The use of rape in last week’s episode was equally meaningless, and just as exploitative.

This scene happens in the books… sort of. A girl named Jeyne Poole is masquerading as Arya, and is wed to Ramsey. Reek/Theon knows immediately it’s not Arya, but says nothing. The scene goes down similarly and starts to break Theon’s Stockholm syndrome.

In the series, it’s Sansa. And I have enormous problems with it because it adds nothing to the characters. It uses a horrible violation for absolutely no story reason.

In the books, the scene is still graphic and deplorable, but does have a story justification. None of the torture Ramsey visits on Theon before this is shown in the books. Theon disappears at the end of book two, and Reek appears in book five. We don’t know how horrible Ramsey is. We don’t know what Theon has been through. We know Jeyne has her somewhat tranquil life and this monstrous action destroys it.

We already know all these characters in the series. Ramsey doesn’t need to violate anyone; we know he’s Joffrey dialed up to 11. We know Sansa has been abused, and actually seemed to be getting a handle on things previously. And Reek could have been prodded into action in other ways. It wasn’t necessary to move the story forward.

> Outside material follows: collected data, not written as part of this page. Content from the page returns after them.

Relaxed surfaces of MgSc2O4 (Fd-3m)

Miller indices refer to the conventional cell with roughly a = 8.7 Å. A slab's termination, or an adsorbate's site, needn't be the most stable one. Unless it was free, the lattice is the bulk crystal's, which may come from another functional.

A (310) slab (16 Mg, 64 O and 32 Sc atoms), relaxed in r2SCAN:
112
Lattice="8.7459 0 0 0 13.8284 0 0 0 26.0605" pbc="T T F"
O 6.218 5.355 7.517
O 2.463 5.741 7.469
Sc 4.471 5.983 7.781
O 0.073 0.771 8.133
Sc 1.898 0.822 8.324
O 4.049 0.811 8.312
Sc 2.105 7.576 8.262
O 4.258 7.949 8.288
O 0.146 7.742 8.399
Mg 1.461 4.422 8.478
O 2.071 9.575 8.935
O 6.56 9.811 8.934
Mg 4.009 9.959 8.893
O 2.257 2.734 8.959
Sc 4.454 2.675 8.998
Sc 8.646 9.676 8.995
O 6.405 2.761 9.052
Sc 6.642 4.71 9.309
Mg 7.637 1.336 9.523
O 4.405 4.811 9.46
O 8.631 11.589 9.595
O 8.727 4.87 9.651
Mg 5.697 8.209 9.684
O 4.492 11.716 9.652
Sc 6.657 11.702 9.687
Sc 4.312 13.746 10.084
O 2.188 0.082 10.219
O 2.105 6.975 10.215
O 6.668 6.699 10.306
Sc 8.713 6.876 10.261
O 6.433 13.689 10.275
O 4.27 1.967 10.886
O 0.023 8.925 10.899
O 4.263 9.115 10.92
Mg 1.05 12.422 10.94
Sc 2.196 2.06 11.039
Mg 3.297 5.515 11.001
Sc 2.112 8.986 10.993
O 0.085 2.082 11.117
Sc 8.706 4.107 11.634
O 6.648 4.209 11.615
O 2.104 4.042 11.691
O 2.224 10.942 11.726
Sc 4.326 11.118 11.713
O 6.461 11.184 11.653
O 4.406 13.107 12.201
Mg 5.456 2.774 12.32
Sc 6.541 6.125 12.299
O 8.662 6.143 12.252
Sc 6.503 13.206 12.303
O 4.446 6.288 12.423
Mg 7.627 9.696 12.383
O 8.635 13.198 12.443
O 2.089 1.486 13.043
O 6.462 8.194 13.017
Sc 4.38 8.298 13.002
O 2.252 8.373 12.961
O 6.625 1.307 13.1
Sc 0.007 1.382 13.058
O 0.073 3.392 13.638
O 4.262 10.311 13.618
Mg 1.083 6.906 13.74
Mg 3.254 13.813 13.678
O 4.289 3.537 13.809
Sc 2.168 3.555 13.762
Sc 2.13 10.302 13.757
O 0.033 10.401 13.859
Sc 8.699 12.39 14.347
O 6.597 12.566 14.335
O 2.275 5.471 14.446
Sc 4.333 5.573 14.426
O 6.477 5.638 14.37
O 2.088 12.325 14.407
O 4.458 7.598 14.944
Sc 6.569 7.62 15.022
O 8.636 0.565 15.14
Sc 6.485 0.693 15.068
Mg 7.67 4.165 15.06
Mg 5.422 11.087 15.121
O 4.396 0.754 15.162
O 8.643 7.713 15.175
O 6.478 2.705 15.845
Sc 4.34 2.804 15.799
O 2.295 2.981 15.755
O 6.56 9.598 15.842
O 2.06 9.82 15.785
Sc 8.685 9.762 15.977
Mg 1.324 1.471 16.377
O 4.354 4.81 16.41
O 0.119 11.793 16.408
Sc 2.284 11.806 16.374
Mg 3.264 8.344 16.538
O 4.258 11.919 16.466
O 0.032 4.869 16.6
Sc 2.269 4.97 16.752
O 2.032 6.919 17.009
Sc 4.273 0.003 17.066
O 6.444 0.105 17.125
O 6.63 6.946 17.102
Sc 0.082 7.005 17.063
O 2.187 13.697 17.126
Mg 8.382 13.549 17.168
Mg 5.834 5.258 17.583
O 4.519 1.938 17.661
Sc 6.27 8.857 17.736
O 8.422 8.869 17.748
O 8.631 1.731 17.772
Sc 6.478 2.103 17.798
O 4.446 8.909 17.927
Sc 0.098 3.697 18.28
O 1.845 4.325 18.544
O 6.836 3.939 18.592

A (311) slab (16 Mg, 64 O and 32 Sc atoms), relaxed in r2SCAN:
112
Lattice="10.7115 0 0 3.5705 11.842 0 0 0 25.4479" pbc="T T F"
Sc 6.445 6.132 7.565
O 7.195 4.487 8.033
O 7.983 7.078 8.036
O 6.314 1.37 8.077
O 9.051 10.098 8.067
O 1.103 1.297 8.189
O 2.797 7.226 8.162
O 3.748 10.197 8.335
O 1.952 4.238 8.354
Sc 10.248 11.447 8.627
Mg 11.737 7.794 8.726
Mg 10.042 1.794 8.751
Sc 8.876 5.39 8.841
Sc 2.705 2.334 8.858
Sc 3.416 5.439 8.887
Sc 4.297 8.4 8.891
Sc 5.39 11.362 8.872
Mg 6.261 2.957 9.062
O 5.308 6.476 9.117
Mg 8.04 8.877 9.059
O 4.363 3.619 9.441
O 9.798 3.624 9.44
O 10.62 6.34 9.44
O 6.095 9.386 9.44
O 8.852 0.472 9.482
O 3.395 0.586 9.503
O 11.615 9.542 9.501
Sc 13.312 10.571 9.993
Sc 11.597 4.519 10.051
O 1.848 2.779 10.717
O 2.65 5.574 10.723
O 8.149 5.614 10.685
O 3.599 8.687 10.725
O 4.453 11.466 10.713
O 9.884 11.553 10.75
O 7.211 2.738 10.883
O 8.97 8.531 10.871
Mg 6.234 6.197 11.042
Mg 4.434 0.275 11.119
Sc 7.973 0.818 11.324
Sc 10.672 9.721 11.317
Sc 3.6 3.731 11.42
Sc 8.926 3.751 11.439
Sc 9.833 6.73 11.427
Sc 5.345 9.72 11.422
Mg 0.935 1.319 11.81
Mg 2.655 7.286 11.815
O 10.651 4.857 11.916
O 12.384 10.811 11.91
O 9.709 1.934 12.059
O 5.287 4.791 12.128
O 11.46 7.835 12.075
O 6.215 7.892 12.123
O 4.482 2.025 12.163
O 7.065 10.638 12.16
Sc 6.26 2.973 12.743
Sc 8.022 8.869 12.705
O 7.217 1.204 13.288
O 8.067 3.949 13.325
O 8.995 7.051 13.319
O 9.8 9.817 13.285
O 2.822 4.007 13.373
O 4.573 9.908 13.389
O 1.898 1.031 13.538
O 3.631 6.985 13.532
Mg 11.627 4.556 13.633
Mg 13.347 10.523 13.638
Sc 8.937 2.122 14.026
Sc 4.449 5.112 14.021
Sc 5.356 8.09 14.009
Sc 10.682 8.111 14.028
Sc 3.61 2.121 14.131
Sc 6.309 11.024 14.124
Mg 9.848 11.567 14.329
Mg 8.048 5.645 14.406
O 5.312 3.311 14.577
O 7.071 9.104 14.565
O 4.398 0.289 14.697
O 9.829 0.376 14.735
O 10.683 3.155 14.723
O 11.632 6.268 14.725
O 12.434 9.063 14.731
O 6.133 6.228 14.763
Sc 2.685 7.323 15.397
Sc 0.97 1.271 15.455
O 2.667 2.3 15.947
O 10.887 11.256 15.945
O 8.187 2.456 16.007
O 3.662 5.502 16.008
O 4.484 8.218 16.008
O 9.919 8.223 16.007
O 5.43 11.37 15.966
O 8.974 5.366 16.331
Mg 6.242 2.965 16.389
Mg 8.021 8.885 16.386
Sc 8.892 0.48 16.576
Sc 9.985 3.442 16.557
Sc 10.865 6.403 16.561
Sc 5.406 6.451 16.607
Sc 11.577 9.508 16.59
Mg 2.545 4.048 16.722
Mg 4.24 10.048 16.697
Sc 4.034 0.395 16.821
O 10.534 1.645 17.113
O 12.33 7.604 17.094
O 11.485 4.616 17.286
O 13.179 10.545 17.259
O 5.231 1.744 17.381
O 6.299 4.764 17.412
O 7.087 7.355 17.415
O 7.968 10.472 17.371
Sc 7.837 5.71 17.883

In short, the rape adds nothing to the characters or story, and has no use other than sensationalism and controversy. GoT is a realistic fantasy, true, and people in power historically raped for control and power, but that doesn’t mean it has to be shown.

I have written a couple rape scenes in my fiction. I never do it without care. It risks triggering survivors, and it risks being exploitative. It always has to add to character and drive the story forward, in a way that nothing else could. Also, I only know I’ve done it correctly if it makes me uncomfortable to write it.

I can’t speak to whether the writers, directors and crew et al were uncomfortable, but the scene fails on all other levels. I want to keep watching the series and I hope it tones down the exploitation and unnecessary graphic action, but I can only take so many missteps. Get your act together, GoT. Don’t be graphic just to be graphic. Tell your story. That’s why we watch.